- **EXCERPTED PASSAGE**

========================================================================

| Date: | March 23, 2006 |
| Time: | 2:30 PM - 3:30 PM |
| Location: | 1507 Newell-Simon Hall |
| Speaker: |
Andrew McCallum Associate Professor, University of Massachusetts Amherst |
| Title: | Topic Models for Social Network Analysis and Bibliometrics |
| Abstract: |
Topic models, such as Latent Dirichlet Allocation and its progeny, are increasingly popular tools for summarization and knowledge discovery in text and other discrete data. This talk will present several new generative topic models that combine unstructured text with structured data, such as links, relations, time-stamps, and n-gram sequences. I will demonstrate these methods' capabilities in enabling role and group discovery in social network data, and enabling new bibliometric
impact measures mined from over 1 million research papers gathered by our new web portal, Rexa.info. Finally, I will briefly introduce very recent work in multi-conditional mixtures---alternative topic models that have some similarities to conditional random fields.

========================================================================

- **WHAT IS EXPECTED**
Using the talk abstract, explain in one to three sentences what the "new generative topic models" combine and what the speaker will show these methods can enable.

========================================================================

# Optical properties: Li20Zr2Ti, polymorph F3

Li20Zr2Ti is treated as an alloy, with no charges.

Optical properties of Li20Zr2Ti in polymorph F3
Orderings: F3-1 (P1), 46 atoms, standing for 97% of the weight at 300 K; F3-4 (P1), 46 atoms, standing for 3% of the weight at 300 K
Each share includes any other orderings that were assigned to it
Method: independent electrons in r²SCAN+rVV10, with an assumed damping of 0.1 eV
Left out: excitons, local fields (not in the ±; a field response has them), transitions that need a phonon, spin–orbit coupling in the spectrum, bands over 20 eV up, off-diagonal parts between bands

========================================================================

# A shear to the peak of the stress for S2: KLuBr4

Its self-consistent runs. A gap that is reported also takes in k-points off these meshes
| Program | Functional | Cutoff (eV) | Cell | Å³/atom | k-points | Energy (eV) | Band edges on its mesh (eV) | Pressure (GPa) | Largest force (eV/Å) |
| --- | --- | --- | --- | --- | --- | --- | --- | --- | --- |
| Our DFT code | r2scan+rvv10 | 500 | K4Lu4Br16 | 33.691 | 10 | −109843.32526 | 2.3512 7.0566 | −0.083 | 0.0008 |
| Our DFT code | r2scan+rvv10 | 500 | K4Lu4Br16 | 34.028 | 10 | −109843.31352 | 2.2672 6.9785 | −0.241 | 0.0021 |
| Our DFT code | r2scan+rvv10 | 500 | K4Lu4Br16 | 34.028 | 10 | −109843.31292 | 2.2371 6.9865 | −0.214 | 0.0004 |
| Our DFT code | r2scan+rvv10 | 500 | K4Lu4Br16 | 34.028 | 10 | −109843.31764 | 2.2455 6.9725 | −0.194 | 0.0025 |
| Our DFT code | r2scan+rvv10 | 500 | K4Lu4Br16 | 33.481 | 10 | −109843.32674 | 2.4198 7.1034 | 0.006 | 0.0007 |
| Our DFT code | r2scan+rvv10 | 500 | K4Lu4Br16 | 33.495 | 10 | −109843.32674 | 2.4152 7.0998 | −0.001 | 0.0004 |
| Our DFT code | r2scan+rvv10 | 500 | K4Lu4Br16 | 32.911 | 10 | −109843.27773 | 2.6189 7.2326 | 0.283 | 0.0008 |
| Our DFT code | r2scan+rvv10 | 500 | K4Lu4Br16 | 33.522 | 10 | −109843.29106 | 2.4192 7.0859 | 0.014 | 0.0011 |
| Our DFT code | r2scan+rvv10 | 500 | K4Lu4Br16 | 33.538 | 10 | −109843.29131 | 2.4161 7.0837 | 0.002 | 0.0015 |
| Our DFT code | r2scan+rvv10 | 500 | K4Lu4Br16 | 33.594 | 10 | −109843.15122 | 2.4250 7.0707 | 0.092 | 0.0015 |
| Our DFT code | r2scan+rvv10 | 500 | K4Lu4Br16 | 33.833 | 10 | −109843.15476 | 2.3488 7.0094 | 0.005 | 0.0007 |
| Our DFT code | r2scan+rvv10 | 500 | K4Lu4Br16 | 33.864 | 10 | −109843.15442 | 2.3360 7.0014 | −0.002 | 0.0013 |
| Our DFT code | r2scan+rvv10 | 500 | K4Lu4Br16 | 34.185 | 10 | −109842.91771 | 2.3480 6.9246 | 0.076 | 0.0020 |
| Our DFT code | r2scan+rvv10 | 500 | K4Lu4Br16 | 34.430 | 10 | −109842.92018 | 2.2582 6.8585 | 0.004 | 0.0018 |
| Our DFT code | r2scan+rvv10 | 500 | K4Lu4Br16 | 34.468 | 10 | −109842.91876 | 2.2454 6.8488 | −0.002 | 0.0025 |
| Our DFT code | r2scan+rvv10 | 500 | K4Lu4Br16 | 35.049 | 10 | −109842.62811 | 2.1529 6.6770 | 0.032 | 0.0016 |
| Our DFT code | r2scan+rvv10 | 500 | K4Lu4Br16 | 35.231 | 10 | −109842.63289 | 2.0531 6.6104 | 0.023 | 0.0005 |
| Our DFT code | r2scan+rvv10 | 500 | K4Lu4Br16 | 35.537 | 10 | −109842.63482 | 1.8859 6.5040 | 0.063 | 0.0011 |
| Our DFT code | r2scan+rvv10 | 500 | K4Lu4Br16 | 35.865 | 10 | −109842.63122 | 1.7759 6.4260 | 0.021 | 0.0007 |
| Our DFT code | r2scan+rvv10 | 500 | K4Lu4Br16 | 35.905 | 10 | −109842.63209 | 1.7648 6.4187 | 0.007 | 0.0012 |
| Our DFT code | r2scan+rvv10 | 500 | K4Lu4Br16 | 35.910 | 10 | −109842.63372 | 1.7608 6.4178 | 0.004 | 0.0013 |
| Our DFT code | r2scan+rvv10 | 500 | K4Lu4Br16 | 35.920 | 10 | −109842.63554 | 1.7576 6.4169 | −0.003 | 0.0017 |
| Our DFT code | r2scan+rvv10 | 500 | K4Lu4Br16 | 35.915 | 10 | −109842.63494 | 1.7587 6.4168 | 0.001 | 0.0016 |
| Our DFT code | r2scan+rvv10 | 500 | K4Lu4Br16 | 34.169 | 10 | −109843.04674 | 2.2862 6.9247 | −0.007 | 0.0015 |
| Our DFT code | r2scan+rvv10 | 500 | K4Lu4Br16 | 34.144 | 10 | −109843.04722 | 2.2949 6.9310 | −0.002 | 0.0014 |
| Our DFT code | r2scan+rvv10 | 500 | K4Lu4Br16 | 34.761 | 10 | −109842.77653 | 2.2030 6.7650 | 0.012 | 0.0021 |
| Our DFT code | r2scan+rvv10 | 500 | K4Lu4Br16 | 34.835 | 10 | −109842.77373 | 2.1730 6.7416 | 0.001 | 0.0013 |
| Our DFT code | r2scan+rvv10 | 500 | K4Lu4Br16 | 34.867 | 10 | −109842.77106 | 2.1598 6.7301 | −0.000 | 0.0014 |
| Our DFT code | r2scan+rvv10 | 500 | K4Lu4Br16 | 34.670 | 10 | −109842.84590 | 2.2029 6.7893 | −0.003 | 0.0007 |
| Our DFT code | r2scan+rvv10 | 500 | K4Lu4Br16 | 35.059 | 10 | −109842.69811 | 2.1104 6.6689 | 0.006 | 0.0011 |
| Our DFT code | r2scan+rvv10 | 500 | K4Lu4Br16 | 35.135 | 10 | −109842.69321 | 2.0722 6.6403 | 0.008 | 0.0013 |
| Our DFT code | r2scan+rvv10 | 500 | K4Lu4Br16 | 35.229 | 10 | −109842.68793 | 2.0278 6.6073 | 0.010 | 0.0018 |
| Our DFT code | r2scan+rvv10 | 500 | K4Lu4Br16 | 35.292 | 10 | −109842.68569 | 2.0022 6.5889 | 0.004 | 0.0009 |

========================================================================

- **RESULT FOR THIS EXERCISE**
The new generative topic models combine unstructured text with structured data, such as links, relations, time-stamps, and n-gram sequences. The speaker will show that these methods can enable role and group discovery in social network data, as well as new bibliometric impact measures mined from over 1 million research papers gathered by the web portal Rexa.info.